Blogging on Issues of International and European Security

What’s next for NATO?

Source: Baltic Reports

Source: Baltic Reports

by Myrto Hatzigeorgopoulos

Anders Fogh Rasmussen, Secretary General of NATO, was speaking at a morning Carnegie Europe event on 19 September. In the sumptuous rooms of the Concert Noble, with the crème de la crème of participants, the now 4 years in term NATO SG spoke about flagship moments of his tenure: NATO’s new Strategic Concept, Libya, Syria, Afghanistan, and the Alliance’s future.


Syria was naturally on top of the agenda. Welcoming the US-Russia initiative to place Syria’s chemical weapons stocks under international control, Anders Fogh Rasmussen commented that such an agreement could not be reached without a strong military option. In his opinion, this threat not only facilitated the political and diplomatic process between the US and Russia, but also the acceptance of this option by Syrian authorities. However, he underlined that although the military option should remain on the table, it would not resolve the conflict as it could contradict regional dynamics and balances. In any case, “there is no doubt that the regime carried out the attacks of 21st August”.


Aghanistan is the longest coalition in modern history. Not only did it improve the security of the Euro-Atlantic area, but it is also a flagship of what modern collective defence is about. Taliban attacks are declining while the capacity and capability of Afghan security forces are increasing. NATO SG expressed himself confident that the ANSF will be able to assume full responsibility for the country after the withdrawal of ISAF troops. In addition, a long-term partnership will be established with Afghanistan subsequently to international troops’ departure.

What NATO for the future?

NATO remains the foundation on which any Member State can build an alliance, given the common experiences and infrastructures that create a “special bond” amongst participating states. But more importantly, NATO is a community of values, which requires credible military capabilities to efficiently defend them. In this perspective, NATO must:

–          Maintain robust defence and deterrence capabilities

–          Reaffirm the bond between Europe and North America, and rebalance the relationship

–          Bolster the Alliance’s global perspective and work with partners to defend common values of democracy, Human Rights and rule of law.

Arguing that “some capabilities we have we don’t need, and some capabilities we need we don’t have”, NATO SG called for more, better, and coordinated spending in defence: prioritising, specialising and maintaining are the keywords of Smart Defence. He particularly underlined the need for Europeans to reinforce their intelligence, surveillance, and reconnaissance capabilities, but also to acquire large transport and air-to-air refueling aircrafts. Indeed, the equation goes: “Strong NATO” = “Strong Europe”. He therefore expressed that he expected the December Council to express a strong commitment to the Commission’s position on defence.

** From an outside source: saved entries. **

A fitted model's guesses for known or invented materials (not first-principles results):

With ML-HSE06, we obtain for K3Co3SbO7 [R3] a predicted band gap of 2.79 eV.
monolayer zirconium nitride chloride supported on rhodium(110) | ML-r2SCAN+rVV10 | unrelaxed work of separation W_sep: 0.72 J/m2
monolayer bismuth selenide supported on tungsten disilicide (110) | ML-r2SCAN+rVV10 | unrelaxed work of separation W_sep: 1.46 J/m2
monolayer palladium diselenide supported on copper(100) | ML-r2SCAN+rVV10 | unrelaxed work of separation W_sep: 2.01 J/m2
monolayer gallium(II) sulfide supported on cobalt disilicide (110) | ML-r2SCAN+rVV10 | unrelaxed work of separation W_sep: 0.42 J/m2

Estimates, from a fitted model

Table. ML-estimated static dielectric constant.
Li₂PbS₂: 38.7
LiSe₂VO₉: 9.7
TbTiNbO6: 28.3
Ag2PdSe2O8: 7.7
RbCr2InO8: 7.3
LiNiO₄Ta: 15.2
BaNb₀.₀₈Ti₀.₉₂O₃: 197
YZrTaO₆: 24.3
CoWMoO6: 19.0
Sr1.85Ba0.15NbYLa0.036O6.05: 30.3
Ba₂Mg₀.₉₈Zn₀.₀₂WO₆ (Fm-3m, #225): 18.3
Sr₃Ta₂CoO₉: 26.4
SrIBr: 8.9
Nd0.99Ba0.01MnO3: 18.3
ZnFeSeS (P4/nmm): 11.1
Ba₂MgSi₂Te₃O₁₃: 10.8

Estimates, from a fitted model

For each compound: ML-estimated ion-clamped dielectric constant; ML-estimated E_g [electron volts]; ML-estimated thermal conductivity [W/(cm K)]; ML-estimated enthalpy of formation [eV atom⁻¹]
HgGa2Te4 = 9.9, 1.30, 0.013, -0.38
V4NbInO14 = 4.05, 2.41, 0.024, -2.36
K6InCl9 = 2.40, 5.28, 0.010, -2.08
Yb0.2Dy1.8Ti2O7 = 5.01, 3.43, 0.019, -3.64
S8SiV4 = 11.3, 0.47, 0.022, -1.07
F3LiNi = 2.18, 5.41, 0.043, -2.61
Pb0.1Sn0.9Te = 45.3, 0.15, 0.021, -0.31
Mg0.97Fe0.03O = 2.99, 5.21, 0.20, -3.06
Rb2TlF5 = 2.12, 4.85, 0.012, -2.47
Cs0.25Rb0.75Br (space group Fm-3m, #225) = 2.39, 6.82, 0.014, -2.03
LiGa0.8Al0.2Ge2Se6 = 6.2, 2.51, 0.011, -0.67
ZrPdNF5 = 2.80, 2.46, 0.020, -2.44
YFeSe3 = 10.5, 0.61, 0.016, -1.23
PbZr0.1Ti0.9O3 = 5.8, 3.71, 0.020, -2.54
TlH = 8.1, 2.05, 0.20, 0.23
ZnB2Se4 (space group Fd-3m, #227) = 6.8, 2.62, 0.060, -0.44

Surrogate-model predictions for real and hypothetical materials:

Compound & Space group & Method & Hole mass [m_e] \\
\hline
CrAgSb$_4$O$_{12}$ & P1, triclinic & ML-r2SCAN+U & 13.2 \\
formula, functional, result
Zn0.3125Cd0.6875Se/In0.125Al0.5625Ga0.3125Sb on InP(001), ML-HSE06+SOC, predicted band gap of In0.125Al0.5625Ga0.3125Sb 0.93 eV
"Al0.8125Ga0.1875As0.75Sb0.25/HgxCd1−xS (x = 0.3125), strained to InP (001)", ML-HSE06+SOC, predicted band gap of Hg0.3125Cd0.6875S 1.44 eV
"AlAs1−xSbx (x = 0.375)/ZnxCd1−xS (x = 0.125), strained to GaAs0.0625Sb0.9375 (001)", ML-HSE06+SOC, predicted band gap of Zn0.125Cd0.875S 1.79 eV
In0.125Ga0.875As/InP on In0.625Ga0.375As(001), ML-HSE06+SOC, predicted band gap of InP 1.32 eV
"AlAs/AlAs1−xPx (x = 0.0625), strained to GaP0.6875Sb0.3125 (001)", ML-HSE06+SOC, predicted band gap of AlAs0.9375P0.0625 2.00 eV
GaAs0.1875Sb0.8125/Cd0.25Mg0.75S0.4375Se0.5625 on InP(110), ML-HSE06+SOC, predicted band gap of Cd0.25Mg0.75S0.4375Se0.5625 3.08 eV
MgS0.75Se0.125Te0.125/Zn0.8125Cd0.1875S0.3125Se0.6875 on GaAs(001), ML-HSE06+SOC, predicted band gap of Zn0.8125Cd0.1875S0.3125Se0.6875 2.29 eV
"ZnSe/Ge1−xSnx (x = 0.125), strained to ZnS0.8125Te0.1875 (001)", ML-HSE06+SOC, predicted band gap of Ge0.875Sn0.125 0.249 eV
"AlxGa1−xAs (x = 0.3125)/InxAl1−xP (x = 0.6875), strained to ZnSe (110)", ML-HSE06+SOC, predicted band gap of In0.6875Al0.3125P 2.03 eV
GaP0.9375Sb0.0625/In0.75Al0.25P on GaAs(110), ML-HSE06+SOC, predicted band gap of In0.75Al0.25P 1.94 eV
"InxGa1−xAs (x = 0.4375)/In0.4375Al0.125Ga0.4375As, strained to GaSb (001)", ML-HSE06+SOC, predicted band gap of In0.4375Al0.125Ga0.4375As 0.405 eV
"AlAs1−xSbx (x = 0.125)/AlxGa1−xAs (x = 0.9375), strained to In0.125Ga0.875P (001)", ML-HSE06+SOC, predicted band gap of Al0.9375Ga0.0625As 1.71 eV
In0.3125Ga0.6875As0.4375P0.5625/Al0.875Ga0.125As0.875P0.125 on InP(001), ML-HSE06+SOC, predicted band gap of Al0.875Ga0.125As0.875P0.125 1.58 eV
"GaAs1−xSbx (x = 0.0625)/ZnSe, strained to GaAs (001)", ML-HSE06+SOC, predicted band gap of ZnSe 2.32 eV
In0.125Ga0.875P/Al0.1875Ga0.8125As0.125P0.875 on GaAs(001), ML-HSE06+SOC, predicted band gap of Al0.1875Ga0.8125As0.125P0.875 1.68 eV
AlSb/Al0.125Ga0.875As0.25Sb0.75 on In0.1875Al0.8125Sb(001), ML-HSE06+SOC, predicted band gap of Al0.125Ga0.875As0.25Sb0.75 0.296 eV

Gently blinking to the uneven share of burden with Europeans and to decreasing defence budgets, Anders Fogh Rasmussen stated that visiting South Korea and Japan, he realised that “these partners understand interdependence” and what cooperative security is.

All in all, it is the image of a confident, positive, and open Alliance that the SG conveyed. NATO is to be Ready, Robust and Rebalanced for the future, cooperation with regional organisations is aimed to increase (Arab League, GCC, African Union), within the framework of a newly developed truly global perspective on security.